I could only smile in quiet awareness of how I shall feel the day I enter mumhood – as the final thoughts from Risher mirror my own sentimentality on the subject!

What a lovely recapturement of the highs and lows of an adoption passageway and how one mother found herself in the course of mothering two lovely daughters from two very different routes of entrance into her life! They are blessed to have her in their life but she is forever blessed by being their mother. Children enrich our lives in so many uniquely original ways it is hard to know how much we gain by their presence until we are fully invested in the journey of being their parent. Children help us see the world the way we endear to see it ourselves – they give us back the innocence which is sometimes muted out of the anguish of living as an adult and they erase the jadedness we all attempt not to embrace whilst re-affirming the beauty of life itself.

| Flying is an important part of being a bird |

This felt like a continuation of the thoughts revealled in Following a Red Thread to Motherhood – as we get to tuck close into the lives of Ms Risher and her young daughter Greer. Greer is taken with a family of finches which is housing their life inside the single potted plant that has taken residence on their porch. The beauty of this story is in the simplicity of what is being explored through its revelations – how you can not just re-direct life lessons from nature into the life of your child but how nature can teach of things about our own lives that we sometimes forget to observe!

I have loved being close to nature since I was a young girl – I seem to carry with me the memories of all those furry and feathered friends I’ve met along life’s passageway as there is never a day where I haven’t noticed their presence. Similar to this story, it is how our observations of the natural world can relate to us a moment of clarity and internal recognition for our own cycles of life that is the most interesting of all.

Here, young Greer is sorting out the unique moment where all youngsters must flex their own wings to fly – to take the risk and to leave their homes in order to seek out where their feet must walk next. It is a difficult concept for a young child to realise that a day will arise where you are not in the cosy comfort of your childhood home but rather, you’ve gone off to carve out your own passport of discovery where your life may or may not always be able to revolve round your immediate family.

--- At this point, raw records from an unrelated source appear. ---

DFT results

Q: What does HSE06@PBE give for AlAuO3 (space group C2/c, #15)?
A: The computed band gap is 2.96 eV.

Task: estimate the HSE06@PBE result for ZrSi5N8 (space group I-4).
Answer: computed band gap 4.80 eV

Q: What does DFT (LDA) give for ScKO2 (space group R-3m, #166) (+1.5% axial strain in the [1-100] direction)?
A: The computed band gap is 3.49 eV.

Q: What does DFT-PBE give for a free-standing 2D crystal of TiZrTaS6?
A: The computed band gap is 0.00 eV.

Q: What does DFT-PBE give for Ge6SSe2Te3 (space group C2, #5)?
A: The computed band gap is 0.26 eV.

Task: estimate the HSE06@PBE result for BeCdSSe (space group R3m).
Answer: computed band gap 2.91 eV

Task: estimate the DFT-PBEsol result for NbHfPb2O6 (space group P4/mmm, #123) (under biaxial strain of +1.5% in the (100) plane).
Answer: computed band gap 0.00 eV

Q: What does DFT-PBEsol give for GeSiO4 (space group Cmmm) (-1.2% uniaxial strain along [001])?
A: The computed band gap is 3.24 eV.

Task: estimate the PW91+U result for TiZrLi4Si2O10 (space group P4mm, #99) (under biaxial strain of +1.2% in the (001) plane).
Answer: computed band gap 3.66 eV

Q: What does AM05 give for Ti3Zr2N5 (space group R-3m, #166) (under biaxial strain of -1% in the (0001) plane)?
A: The computed band gap is 0.00 eV.

Task: estimate the HSE06@PBE result for AlGaAs2 (space group Cm, #8) (uniaxial strain ∥ [100]: +1.6%, transverse dimensions constant).
Answer: computed band gap 1.72 eV

Q: What does HSE06@PBE give for matlockite-type BaFCl (+1% axial strain in the [110] direction)?
A: The computed band gap is 6.88 eV.

Q: What does revPBE+D3(BJ) give for AlBiO3 (space group R-3c, #167)?
A: The computed band gap is 2.57 eV.

Q: What does DFT-PBEsol give for SnSi2O6 (space group C2, #5)?
A: The computed band gap is 3.35 eV.

Q: What does DFT-PBE give for γ-titanium monoaluminide (at 1.5 GPa)?
A: The computed band gap is 0.00 eV.
Experiment gives TiAl (phase not stated) at ambient pressure a band gap of 0 eV (metallic, no gap).

Task: estimate the DFT-r2SCAN result for pyrochlore silver tantalate (under biaxial strain of +1.2% in the (110) plane).
Answer: computed band gap 1.34 eV

Q: What does DFT-PBE give for elemental iron (space group Fm-3m, #225) (under biaxial strain of +0.8% in the (001) plane) (remark: doubtful)?
A: The computed band gap is 0.00 eV.
Measurements on unstrained Fe (Im-3m) find a band gap of 0 eV (a metal, no gap).

Task: estimate the rev-vdW-DF2 result for Zn2Sb2O5 (space group P-3m1, #164) (remark: doubtful: the gap is so narrow that the bands may be crossed or inverted).
Answer: computed band gap 0.07 eV

Q: What does DFT-PBE give for Li2TiO3 (space group C2/c) (on the lattice of Li2ZrO3)?
A: The computed band gap is 2.17 eV.

Q: What does vdW-DF-C09 give for Al8TaTi3 (space group Imm2, #44) (under biaxial strain of -1% in the (010) plane)?
A: The computed band gap is 0.00 eV.

Task: estimate the DFT-HSE06 result for In2PAs (space group P-4m2, #115) (+1.5% axial strain in the [001] direction).
Answer: computed band gap 0.86 eV

Task: estimate the HSE06@PBE result for a free-standing 2D crystal of tungsten(IV) oxide.
Answer: computed band gap 2.25 eV

Q: What does DFT-PBE give for tin(IV) oxide (space group P6_222, #180)?
A: The computed band gap is 1.84 eV.
When SnO2 (P42/mnm) is measured, the optical gap is 3.63 eV (powder, diffuse reflectance).

Task: estimate the DFT-PBE result for Li2GaAlO4 (space group C2221) (+2% biaxial strain in the (001) plane, other dimensions held).
Answer: computed band gap 3.67 eV

Q: What does DFT (LDA) give for Ge2InGaTe5 (space group P3m1, #156) (+2% biaxial strain in (0001), no Poisson relaxation)?
A: The computed band gap is 0.00 eV.

Q: What does DFT-r2SCAN give for V3Al3N8 (space group P-6, #174)?
A: The computed band gap is 0.00 eV.

Task: estimate the PBE+D3(BJ) result for zinc-blende AlAs (space group F-43m) (at 6 GPa).
Answer: computed band gap 1.31 eV
When AlAs (F-43m) at ambient pressure is measured, the band gap is 2.16 eV (298 K).

Q: What does HSE06@PBE give for AlGa2N3 (space group P3m1, #156) (under biaxial strain of +0.75% in the (0001) plane)?
A: The computed band gap is 3.64 eV.
In the lab, AlGa2N3 (alloy, P63mc) shows a band gap of 4.09 eV (film, photoluminescence peak).

Task: estimate the HSE06@PBE result for a free-standing 2D crystal of BiAsSe2Te.
Answer: computed band gap 1.38 eV

Task: estimate the DFT-PBEsol result for Nb3Ta2N5 (space group P-6m2, #187) (under biaxial strain of -0.75% in the (0001) plane).
Answer: computed band gap 0.00 eV

Task: estimate the HSE06@PBE result for Ga2TeSe (space group P3m1, #156) (+1.6% axial strain in the [11-20] direction).
Answer: computed band gap 0.29 eV
Measurements on GaTe0.5Se0.5 (alloy, monoclinic, C2/m) find a band gap of 1.8 eV (nanostructure, photoluminescence).

Q: What does DFT-HSE06 give for a sheet of TiSnSSe3 (+1% uniaxial strain along a shortest lattice vector)?
A: The computed band gap is 0.00 eV.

The lesson is well placed – as this family of finches is learning the same lesson as Greer. The thoughtfulness of how Ms Risher told this story is what staid with me the most. She took on the role of narrating the lives of the finches and thereby opened a new door of understanding from the perspective of a bird family who allowed a portion of their feathered lives to intersect with hers!

| Love is a Mathematical Equation |

Laughs with mirth. Honestly, this one is a story only prospective Mums and current Mums are going to understand!! It is about the quiet ways in which children try to understand their environments, their worlds and their place within their families. Herein, young Greer is tackling an ethical and philosophical quandary about ‘mother’s love’ and how affects her and her younger sister Piper.

I wasn’t sure which direction this conversation of intuitiveness would take from a six year old – as was she going to mention the different birth origins between her and her sister or was it something more tangible and closer to home? Meaning, was it something she had overheard or interpreted from Risher herself that led her to this conclusion she was basing out of the data she had compiled about sisterly love and motherly affection?

In the end, Risher leaves you musefully intrigued – not just for how she approaches sibling issues but how she humble acknowledges that each moment of being a mother is not always a well-lit outline of procedure! You have to shoot from your hip and embrace your motherly instincts – otherwise, your going to overthink (and rightly, over tax!) yourself to death! Be mindful of the moments as they arise, listen to your children and give them what they need in the hours in which something is needed most.

| Big Mama’s Teacakes |

I should preface this by saying as soon as I have all ingredients on hand, I’d love to try this recipe which Risher kindly included in this section!

Ironically or not, despite having international friends no one was quite able to give me an explanation about Boxing Day quite explicitly like Ms Risher! And, I’m thankful for her care to enlarge our perspective of this holiday (the day after Christmas) as now I know which steps I can take next December to integrate it into my own holiday plans! I love finding new traditions and new ways of celebrating moments in our lives.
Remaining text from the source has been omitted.